Sequential monocular SLAM systems perform drift free tracking of the pose of a camera relative to a jointly estimated map of landmarks. To allow real-time operation in moderately sized environments, the map is kept quite spare with usually only tens of landmarks visible in each frame. In contrast, visual odometry techniques track hundreds of visual features per frame. This leads to a very accurate estimate of the relative camera motion, but without a persistent map, the estimate tends to drift over time. We demonstrate a new monocular SLAM system which combines the benefits of these two techniques. In addition to maintaining a sparse map of landmarks in the world, our system finds as many inter-frame point matches as possible.
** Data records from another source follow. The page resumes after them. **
First-principles data

YPSe2S2 in P-1 / r2SCAN+rVV10 / ⟨V_Bader⟩(Y): 15.0 Å³ / ⟨V_Bader⟩(P): 12.5 Å³ / ⟨V_Bader⟩(Se): 34.1 Å³ / ⟨V_Bader⟩(S): 29.3 Å³
Co2FeW in Fm-3m / r2SCAN / Bader partial charge averaged over W sites: 0.41 e / Bader partial charge averaged over Fe sites: 0.30 e / Bader partial charge averaged over Co sites: -0.36 e
IrRh6Cr in P4/mmm / r2SCAN / N(EF) including spin-orbit coupling: 0.97 per eV per atom / atomization energy per atom with SOC: 5.25 eV per atom
Zn2ZrSc in P4/mmm / r2SCAN / elastic modulus c11: 131 GPa / elastic modulus c12: 70.0 GPa / elastic modulus c13: 84.1 GPa / elastic modulus c33: 128 GPa / elastic modulus c44: 79.5 GPa / elastic modulus c66: 72.6 GPa
Ga2Ni2YLa in P-3m1 / r2SCAN / CIELAB lightness L*: 77 / redness (a*): 6 / CIELAB b* (+ yellow, − blue): 4 / CIELAB chroma: 7
Zn9ZrMg2 in R-3m / r2SCAN / mean interband ε″ (800–2500 nm): 44
Bi4MnTe7 in C2/m / r2SCAN+rVV10 / E(VB) − E(VB−1) in the spin channel of the valence-band maximum: 0.04 eV
CuTlKCl3 in Cmcm / r2SCAN+rVV10 shifted to the HSE06 gap / index of refraction along a at a wavelength of 589 nm: 1.98 / b-axis refractive index at 589 nm: 1.99 / refractive index along the c axis at 589 nm: 2.01
AgRbTe in P6_3/mmc / r2SCAN+rVV10 shifted to the HSE06 gap / computed energy difference ΔE (absorption onset minus band gap): 0.02 eV / absorption threshold for vertical transitions at α = 10 μm⁻¹: 2.15 eV / coefficient of direct absorption for 589 nm light: 8.5 per μm / ideal solar cell efficiency for a 0.5 μm thick absorber with direct absorption only: 32.3 %
PuLi3Sb2 in P-3m1 / r2SCAN / computed fundamental gap including spin–orbit effects: 0.00 eV
BiBaSe3 in P2_12_12_1 / r2SCAN+rVV10 shifted to the HSE06 gap / long-wavelength refractive index: 3.22 / ε∞: 10.4 / RI at 589 nm: 3.76 / birefringence in the long-wavelength limit: 0.530 / birefringence at 589 nm: 0.974 / absorption threshold for vertical transitions at α = 1 μm⁻¹: 1.63 eV
InPd3Mg2 in P-3m1 / r2SCAN / N(EF): 0.36 per eV per atom
YMg3Cu in Cmmm / r2SCAN / EFG tensor eigenvalue Vzz for Y: 1.32 ×10²¹ V/m² / Y quadrupolar asymmetry parameter ηQ: 0.27 / EFG tensor eigenvalue Vzz for Cu: 1.35 ×10²¹ V/m² / Cu quadrupolar asymmetry parameter ηQ: 0.84 / unsigned quadrupole coupling constant (QCC) of Cu: 7.18 MHz / highest NQR transition frequency for Cu: 3.99 MHz
CrBaN3 in P2_1/m / r2SCAN / ρλ along the worst axis: 184 ×10⁻¹⁶ Ω m² / spin polarization of the current: 100 %
ScCsGeS4 in P2_1/m / r2SCAN / band gap Eg neglecting spin-orbit coupling (r2SCAN): 1.99 eV
TlGdC2O6 in C2/c / r2SCAN shifted to the HSE06 gap / long-wavelength refractive index: 1.77 / ε∞: 3.14 / RI at 589 nm: 1.79 / birefringence in the long-wavelength limit: 0.123 / birefringence at 589 nm: 0.130 / Abbe's number: 50
C10H8F6N8O in Cc / HSE06 / computed band-gap energy: 4.0 eV
Rh4TiLa2Sb3 in P-4m2 / r2SCAN / PDOS(EF) of lanthanum 5d orbitals per eV per atom of La: 0.70 / PDOS(EF) of lanthanum 4f orbitals per eV per atom of La: 0.095 / PDOS(EF) of titanium 3d orbitals per eV per atom of Ti: 1.11 / PDOS(EF) of rhodium 4d orbitals per eV per atom of Rh: 0.50 / PDOS(EF) of antimony 5s orbitals per eV per atom of Sb: 0.021 / PDOS(EF) of antimony 5p orbitals per eV per atom of Sb: 0.32
Bi2Pd7SrP2 in C2/m / r2SCAN / unscreened plasma energy of the conduction electrons: 3.71 eV / unscreened plasma energy (minimum over polarisation directions): 2.82 eV / lowest plasmon energy ħω_pl: 12.40 eV / −ε1/ε2 at 633 nm: 0.02 / percentage of solar radiation absorbed by an opaque slab: 44 % / luminous transmittance T_lum for a 10 nm thin film: 31 %
diamond cubic Si in Fd-3m / r2SCAN / pressure coefficient of the band gap dE_g/dP: -18.2 meV/GPa / computed hydrostatic deformation potential of the gap (dE_g/dlnV): 1.76 eV / computed logarithmic volume derivative of the minimum direct bandgap: -0.42 eV / bulk modulus (K): 97.0 GPa; vs experiment: pressure slope of the gap = -14.1 meV/GPa (indirect), bulk modulus = 99 GPa (experimental reference value)
Na2NiO2 in Cmc21 / r2SCAN+U / energy offset between the first and second valence bands: 0.00 eV
NpRb3Se4 in P2/c / r2SCAN+rVV10 / atomic volume: 35 Å3/atom
GaSr3Na3P4 in P6_3mc / r2SCAN with spin–orbit coupling / valence-band spin splitting Δv: 0.00 meV / spin splitting of the conduction band: 0.00 meV
Cd(PF6)Cl in P1 / HSE06 / computed band-gap energy: 5.0 eV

PtSTe (space group P21/m), (010) surface, 13.6 Å film by PBEsol => N(E) within ~0.2 eV of E_F 0.373 states/eV per atom
Co1 Ga1 Ir1 Sc1 (space group F4̄3m) by BEEF-vdW => N(E) within ~0.2 eV of E_F 0.261 states/eV per atom, mean magnitude of the group velocity on the Fermi surface 3.189 10⁵ m/s
LaAu2ZnAl (space group I-4m2) by PBEsol => N(E) within ~0.2 eV of E_F 0.672 states/eV per atom
C2 Cr1 Ta1 V1 (space group R3m) by optPBE-vdW => N(E) within ~0.2 eV of E_F 0.711 states/eV per atom
Ag1 Al3 Fe2 (110) (space group P4/mmm), d_slab = 8.1 Å by PBEsol => N(E) within ~0.2 eV of E_F 0.902 states/eV per atom, highest spin moment of any atom 1.930 μ_B
Ni2SeS3 (space group P-3m1), sheet, 2 layers by r2SCAN+D3(BJ) => N(E) within ~0.2 eV of E_F 0.403 states/eV per atom
La1 Ru1 Si2 (010) (space group P2₁/m), d_slab = 10.2 Å by HSE06 => N(E) within ~0.2 eV of E_F 0.268 states/eV per atom
Cu1 Ga1 Ge1 (110) (space group F4̄3m), d_slab = 6.1 Å by HSE06 => N(E) within ~0.2 eV of E_F 0.447 states/eV per atom
Mn1 Sb1 Ti1 (100) (space group P4/nmm), d_slab = 4.1 Å by PBEsol => N(E) within ~0.2 eV of E_F 1.131 states/eV per atom
Ir2 La4 Rh1 (110) (space group C2/m), d_slab = 12.2 Å by HSE06 => N(E) within ~0.2 eV of E_F 0.570 states/eV per atom
PtAg (space group P4/nmm), (110) surface, 5.9 Å film by PBEsol => N(E) within ~0.2 eV of E_F 0.891 states/eV per atom
AgCuGa4 (space group P4/mmm) by r²SCAN => N(E) within ~0.2 eV of E_F 0.274 states/eV per atom
Mn1 Pd1 Si2 Y1, thin (100)-oriented layer, ~8 Å thick, outermost Mn replaced by Re by r²SCAN => N(E) within ~0.2 eV of E_F 0.497 states/eV per atom, spin polarisation in the vicinity of the Fermi level 6.97 %, highest spin moment of any atom 3.475 μ_B
Ag1 Pt4, thin (101)-oriented layer, ~10 Å thick ({531} of the parent cubic lattice) by HSE06 => N(E) within ~0.2 eV of E_F 0.860 states/eV per atom
TiTa2Ru4Al (space group P4/mmm), (110) surface, 4.4 Å film by r²SCAN => N(E) within ~0.2 eV of E_F 0.666 states/eV per atom
LaPd2Au (space group Pmma) by SOGGA => N(E) within ~0.2 eV of E_F 0.312 states/eV per atom
Al4 Fe5 Ga1 (110) (space group P4/mmm), d_slab = 8.1 Å by HSE06 => N(E) within ~0.2 eV of E_F 0.191 states/eV per atom, spin polarisation in the vicinity of the Fermi level 33.77 %, highest spin moment of any atom 2.922 μ_B
Ag4 Cu1 (0001) (space group R3̄m), d_slab = 11.4 Å by r²SCAN => N(E) within ~0.2 eV of E_F 0.270 states/eV per atom
Pd1 Rh3 (110) (space group P4/mmm), d_slab = 7.6 Å by GAM (remark: doubtful) => N(E) within ~0.2 eV of E_F 2.020 states/eV per atom
V8Au (space group I4/mmm), (100) surface, 4.4 Å film by r²SCAN => N(E) within ~0.2 eV of E_F 1.115 states/eV per atom
In2 Te1, thin (100)-oriented layer, ~9 Å thick by LDA => N(E) within ~0.2 eV of E_F 0.349 states/eV per atom
IrPt2S6 (space group C2/m), sheet, 1 layer by r2SCAN+SOC => N(E) within ~0.2 eV of E_F 0.498 states/eV per atom
As2 Ca1 Cu2 (space group P4/nmm) by LDA => N(E) within ~0.2 eV of E_F 0.282 states/eV per atom
Ge6 Ta2 Ti1 (001) (space group C222), d_slab = 20.2 Å by HSE06 => N(E) within ~0.2 eV of E_F 0.446 states/eV per atom
Fe2 Ni1 Pd1 Pt2 (010) (space group Cm), d_slab = 5.7 Å by PBEsol => N(E) within ~0.2 eV of E_F 1.053 states/eV per atom, spin polarisation in the vicinity of the Fermi level -53.55 %, highest spin moment of any atom 3.291 μ_B
Mg4PdZn2, (0001) film, about 7 Å thick (on the ordered crystal's own axes), with In for the outermost Mg by optB88-vdW (remark: doubtful) => N(E) within ~0.2 eV of E_F 0.506 states/eV per atom
CsCl-type thorium monoselenide (110), d_slab = 15.3 Å by TASK => N(E) within ~0.2 eV of E_F 0.587 states/eV per atom
Cu2 La1 Zn4 (101) (space group I4/mmm), d_slab = 12.1 Å by r²SCAN => N(E) within ~0.2 eV of E_F 0.470 states/eV per atom
La4 Mg5 Y1 (space group P4/mmm) by vdW-DF2 => N(E) within ~0.2 eV of E_F 1.149 states/eV per atom
Cr3GaC (space group Cmcm), (110) surface, 10.9 Å film by PBEsol (remark: doubtful) => N(E) within ~0.2 eV of E_F 0.937 states/eV per atom
Bi4 Ni1 (100) (space group P4/nbm), d_slab = 13.0 Å by HSE06 (remark: doubtful) => N(E) within ~0.2 eV of E_F 0.441 states/eV per atom
Ni2 Pt7, thin (112̄0)-oriented layer, ≈7-Å-thick layer, film plane {211} in the underlying cubic frame, outermost Pt exchanged for Au by LDA => N(E) within ~0.2 eV of E_F 1.523 states/eV per atom, spin polarisation in the vicinity of the Fermi level -38.37 %, highest spin moment of any atom 0.794 μ_B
First-principles data

When TaCr2BC (Pmc2_1) is calculated with GGA-PBEsol, the mass density is 10.21 g/cm3, the mean nearest-neighbor separation is 1.964 Å, the unit-cell parameter a is 2.966 Å, the cell parameter along the b axis is 5.942 Å, the c-axis length is 5.678 Å and the average Cr-site bond length (6 nearest neighbors) is 2.224 Å. When Pd2CdIn5 (Amm2) (at 3 GPa) is calculated with r2SCAN meta-GGA, the mass density is 9.071 g/cm3, the mean nearest-neighbor separation is 2.781 Å, the longest Cd bond length in the first coordination shell is 2.848 Å and the (V − V_0)/V_0 is -4.070 %. When La4AgAuGe4 (Cm) is calculated with GGA-PBEsol, the mass density is 7.906 g/cm3, the mean nearest-neighbor separation is 2.814 Å, the unit-cell parameter a is 11.09 Å, the cell parameter along the b axis is 4.497 Å, the c-axis length is 11.13 Å and the cell angle beta (conventional cell) is 119.4 deg. When Ba4CuNiF12 (C2/m) is calculated with r2SCAN meta-GGA, the mass density is 5.597 g/cm3, the mean nearest-neighbor separation is 2.238 Å, the unit-cell parameter a is 5.764 Å, the cell parameter along the b axis is 16.07 Å, the c-axis length is 5.763 Å and the cell angle beta (conventional cell) is 90.00 deg. We ran GGA-PBEsol on BaMn2Si2 (I4/mmm) and found that its mass density is 5.208 g/cm3, its mean nearest-neighbor separation is 2.568 Å, its unit-cell parameter a is 4.170 Å, its c-axis length is 11.12 Å and its average Si-site bond length (5 nearest neighbors) is 2.558 Å. When PbGe11 (C222) is calculated with r2SCAN meta-GGA, the mass density is 5.763 g/cm3, the mean nearest-neighbor separation is 2.484 Å, the unit-cell parameter a is 5.782 Å, the cell parameter along the b axis is 17.34 Å, the c-axis length is 5.782 Å and the average Pb-site bond length (4 nearest neighbors) is 2.653 Å. When TaCrIrNi (Pmmm) is calculated with GGA-PBEsol, the mass density is 15.19 g/cm3, the mean nearest-neighbor separation is 2.634 Å, the unit-cell parameter a is 3.679 Å, the cell parameter along the b axis is 3.771 Å, the c-axis length is 3.812 Å and the average Cr-site bond length (12 nearest neighbors) is 2.655 Å. We ran r2SCAN meta-GGA on WCu2Al (P4/mmm) and found that its mass density is 10.72 g/cm3, its mean nearest-neighbor separation is 2.549 Å, its unit-cell parameter a is 2.776 Å, its c-axis length is 6.793 Å and its average W-site bond length (12 nearest neighbors) is 2.723 Å. When Ag7In (Pmmm) is calculated with r2SCAN meta-GGA, the mass density is 10.07 g/cm3, the mean nearest-neighbor separation is 2.896 Å, the unit-cell parameter a is 3.024 Å, the cell parameter along the b axis is 5.874 Å, the c-axis length is 8.075 Å and the average In-site bond length (12 nearest neighbors) is 2.966 Å. We ran GGA-PBEsol on Ag4Mg5Ga (P4/mmm) and found that its mass density is 5.768 g/cm3, its mean nearest-neighbor separation is 2.848 Å and its average Ga-site bond length (14 nearest neighbors) is 3.109 Å. We ran r2SCAN meta-GGA on BeSc2SiN4 (I-42m) and found that its mass density is 3.334 g/cm3, its mean nearest-neighbor separation is 1.868 Å, its unit-cell parameter a is 4.476 Å, its c-axis length is 9.102 Å and its average Sc-site bond length (4 nearest neighbors) is 2.067 Å. When FeIr2Co (Pmmn) is calculated with GGA-PBEsol, the mass density is 16.94 g/cm3, the mean nearest-neighbor separation is 2.533 Å, the unit-cell parameter a is 4.158 Å, the cell parameter along the b axis is 5.311 Å, the c-axis length is 4.431 Å and the average Fe-site bond length (12 nearest neighbors) is 2.582 Å. When Ta2VS6 (P-31m) is calculated with rev-vdW-DF2, the mass density is 5.982 g/cm3, the mean nearest-neighbor separation is 2.417 Å, the unit-cell parameter a is 5.768 Å, the c-axis length is 5.831 Å and the average V-site bond length (6 nearest neighbors) is 2.406 Å. We ran r2SCAN meta-GGA on LiAg2PSe4 (I-4) and found that its mass density is 4.897 g/cm3, its mean nearest-neighbor separation is 2.372 Å, its unit-cell parameter a is 5.913 Å, its c-axis length is 11.05 Å and its average P-site bond length (4 nearest neighbors) is 2.226 Å. We ran r2SCAN meta-GGA on TaAu2Pd (Pmmn) and found that its mass density is 17.04 g/cm3, its mean nearest-neighbor separation is 2.763 Å, its unit-cell parameter a is 4.676 Å, its cell parameter along the b axis is 5.844 Å, its c-axis length is 4.859 Å and its average Au-site bond length (12 nearest neighbors) is 2.870 Å. We ran r2SCAN+D3(BJ) on NiNO2F6 (Cmmm) and found that its mass density is 3.225 g/cm3, its mean nearest-neighbor separation is 1.572 Å, its unit-cell parameter a is 6.279 Å, its cell parameter along the b axis is 6.598 Å, its c-axis length is 5.436 Å and its average Ni-site bond length (6 nearest neighbors) is 1.763 Å.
Computed values

Calculations on V substituting for Cr in Cr4AgZnS8 [F-43m] (25% V) with PBEsol yield a lattice parameter a of 9.945 Å, an average distance from the dopant site to its 6 nearest neighbors of 2.375 Å and a relative change in volume per atom of 0.505 %.
With HSE06, we obtain for the (110) face of Zr₂Ag₃ [I4/mmm] (4.7 Å thick layer) an electronic density of states near the Fermi level (within about 0.2 eV) of 0.599 states/eV per atom.
With r2SCAN, we obtain for the (111) face of Po [Pm3̄m] (11.4 Å thick layer) a mean nearest-neighbour distance of 3.255 Å, a slab thickness between the outermost nuclei of 9.729 Å and a shortest interatomic distance of 3.254 Å.
With PET-MAD-S 1.6 (machine-learned potential), we obtain for the (100) surface of PbTe2 [I4/mcm] (3.4 Å film) a surface energy per unit area of 0.4 J m⁻².
Calculations on the (110) face of FePdNi₄ [C2/m] (9.6 Å thick layer) with HSE06 (remark: doubtful: it includes the strain energy of another functional's geometry) yield a surface energy per unit area of 1.8 J m⁻².
Calculations on Ga substituting for Ge (site 2 of 2) in Ge2ZrTiO6 [R3m] (1 in 6) with OFR2 yield an energy of substitution of 0.6 eV.
Calculations on a neutral N interstitial in Au₃In [Pm3̄m] (32 atoms per supercell) with HSEsol yield an electronic density of states near the Fermi level (within about 0.4 eV) of 0.285 states/eV per atom.
With r2SCAN, we obtain for a thin film exposing the (110) face of MgMnRhPt (around 9 angstroms thick, outermost magnesium swapped out for zinc) an electron work function of 4.6 eV.
With r2SCAN, we obtain for Sr₄Sn₂PO₇ [Cmm2] (pair in the far arrangement) a cell spin magnetic moment of 2 Bohr magnetons, a maximum local spin moment of 0.480 Bohr magnetons and an E(pair) − E(isolated defects) of -0.975 eV.
Calculations on the (110) face of Au₅In [P2/m] (11.4 Å thick layer) with r2SCAN+D3(BJ)+SOC (remark: doubtful: the cells may differ in a second way, such as a distortion that only some of them made, so their differences needn't come from the stated change) yield an electron work function of 4.7 eV.
With HSE06, we obtain for Hf₂GeSb [P6₃/mmc] an electronic density of states near the Fermi level (within about 0.4 eV) of 0.384 states/eV per atom.
Calculations on the (001) face of MnTiF₆ [Fm3̄m] (15.8 Å thick layer) with WC (remark: doubtful: it includes the strain energy of another functional's geometry) yield a surface energy per unit area of 0.2 J m⁻².
Calculations on Rh₂NiAl₃ [P4/mmm] with OFR2 yield an average volume per atom of 13 Å³ per atom.
With LDA+U, we obtain for Mn substituting for V in α-V2O5 [Pmmn] (25% Mn) (remark: doubtful: it relaxed to a cell whose proportions differ from the given one's by over 8%) a cell spin magnetic moment of 2 Bohr magnetons and a maximum local spin moment of 1.688 Bohr magnetons.
With r2SCAN, we obtain for Ti₃RePd₁₀Cu₂ [Pmmm] (remark: doubtful: it includes the strain energy of another functional's geometry) an energy relative to the composition-weighted average of Ti₂Pd₅Cu and Re₂Pd₅Cu in their I4/mmm forms of -2.482 meV/atom.
With PBEsol, we obtain for a neutral vacant Sr site (next to 2 Ag, 2 Ge and 8 Si) in Sr₂AgGeSi₂ [Fmmm] (24-atom simulation cell, with respect to the elemental phases) an E_f of 3.5 eV.
With PBEsol, we obtain for the (010) face of KRuPb₂O₆ [P2₁/c] (9.4 Å thick layer) (remark: doubtful) a spin polarization near E_F of 23.91 %.
Calculations on Tc at the Mn position in a sheet of Mn₂NiO₈ (1 out of 6) with HSE06 yield an IP of 9.4 eV.
With HSE06, we obtain for the (101̄0) face of NiWP₂ [P6₃/mmc] (14.4 Å thick layer) an electron work function of 5.1 eV.
With MACE-MPA-0+D3(BJ) (machine-learned potential), we obtain for ordered WS₁.₅Te₀.₂₅Se₀.₂₅ [Pm] an average volume per atom of 19 Å³ per atom.
With HSE06, we obtain for ordered TiPtGe₀.₇₅Si₀.₂₅ [R3m] a theoretical max. energy gap near E_F of 1.642 eV and a theoretical energy separation between the highest filled and lowest empty states of 1.642 eV.
With LDA, we obtain for a sheet of NbOBr2 [C2] (1 layer) (remark: doubtful: it includes the strain energy of another functional's geometry) an enthalpy of formation of -2.0 eV atom⁻¹.
Calculations on the (010) face of BaAgBiTe₃ [P2₁/m] (4.5 Å thick layer) with PET-OMat-S+D3(BJ) (machine-learned potential) yield a surface energy per unit area of 0.5 J m⁻².
With PBEsol, we obtain for the (11-20) surface of LaNiGa [P63/mmc] (6.4 Å film) a theoretical E_gap of 0.0 eV.
With PET-MAD-S 1.6 (machine-learned potential), we obtain for a neutral Rh-on-Ga antisite in RhPdZnGa [P4mm] (32-atom cell, from the pure elements) an E_f of 1.8 eV.
With rev-vdW-DF2, we obtain for Cd at the Ta position (site 3 of 3) in TaSe₂ [P6̄m2] (1 out of 12) (remark: doubtful: it includes the strain energy of another functional's geometry) an energy of substitution of 3.1 eV.
Calculations on W at the Ti position (site 1 of 2) in D024 TiPt₃ (1 out of 8) with WC yield an electronic density of states near the Fermi level (within about 0.4 eV) of 0.609 states/eV per atom.
Calculations on AuZn₄Ga [P4/mmm] with PBEsol yield an enthalpy of formation of -0.1 eV atom⁻¹.
Calculations on Zn at the Mo position in MoAl₅ [R3̄c] (doped with 12.5% zinc) with HSE06 yield an electronic density of states near the Fermi level (within about 0.4 eV) of 0.257 states/eV per atom.
Calculations on As substituting for Cu in chalcopyrite CuAlS2 [I-42d] (1 in 10) with HSE06 yield an energy of substitution of 3.3 eV.
With r2SCAN, we obtain for a neutral Eu vacancy in LiEuPSe4 [Ama2] (28-atom cell) an electronic density of states near the Fermi level (within about 0.4 eV) of 0.649 states/eV per atom, a spin polarization near E_F of 62.42 %, a cell spin magnetic moment of 19.1 Bohr magnetons and a maximum local spin moment of 6.642 Bohr magnetons.
Calculations on YRh₂Sn [I4/mmm] with HSE06 yield an electronic density of states near the Fermi level (within about 0.2 eV) of 0.263 states/eV per atom and an average Fermi velocity of 7.774 10⁵ m/s.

These point matches provide additional constraints on the inter-frame motion of the camera leading to a more accurate pose estimate, and, since they are not maintained as full map landmarks, they do not cause a large increase in the computational cost. Our results in both a simulated environment and in real video demonstrate the improvement in estimation accuracy gained by the inclusion of visual odometry style observations. The constraints available from pairwise point matches are most naturally cast in the context of a camera-centric rather than world-centric frame. To that end we recast the usual world-centric EKF implementation of visual SLAM in a robo-centric frame. We show that this robo-centric visual SLAM, as expected, leads to the estimated uncertainty more closely matching the ideal uncertainty; i.e., that robo-centric visual SLAM yields a more consistent estimate than the traditional world-centric EKF algorithm.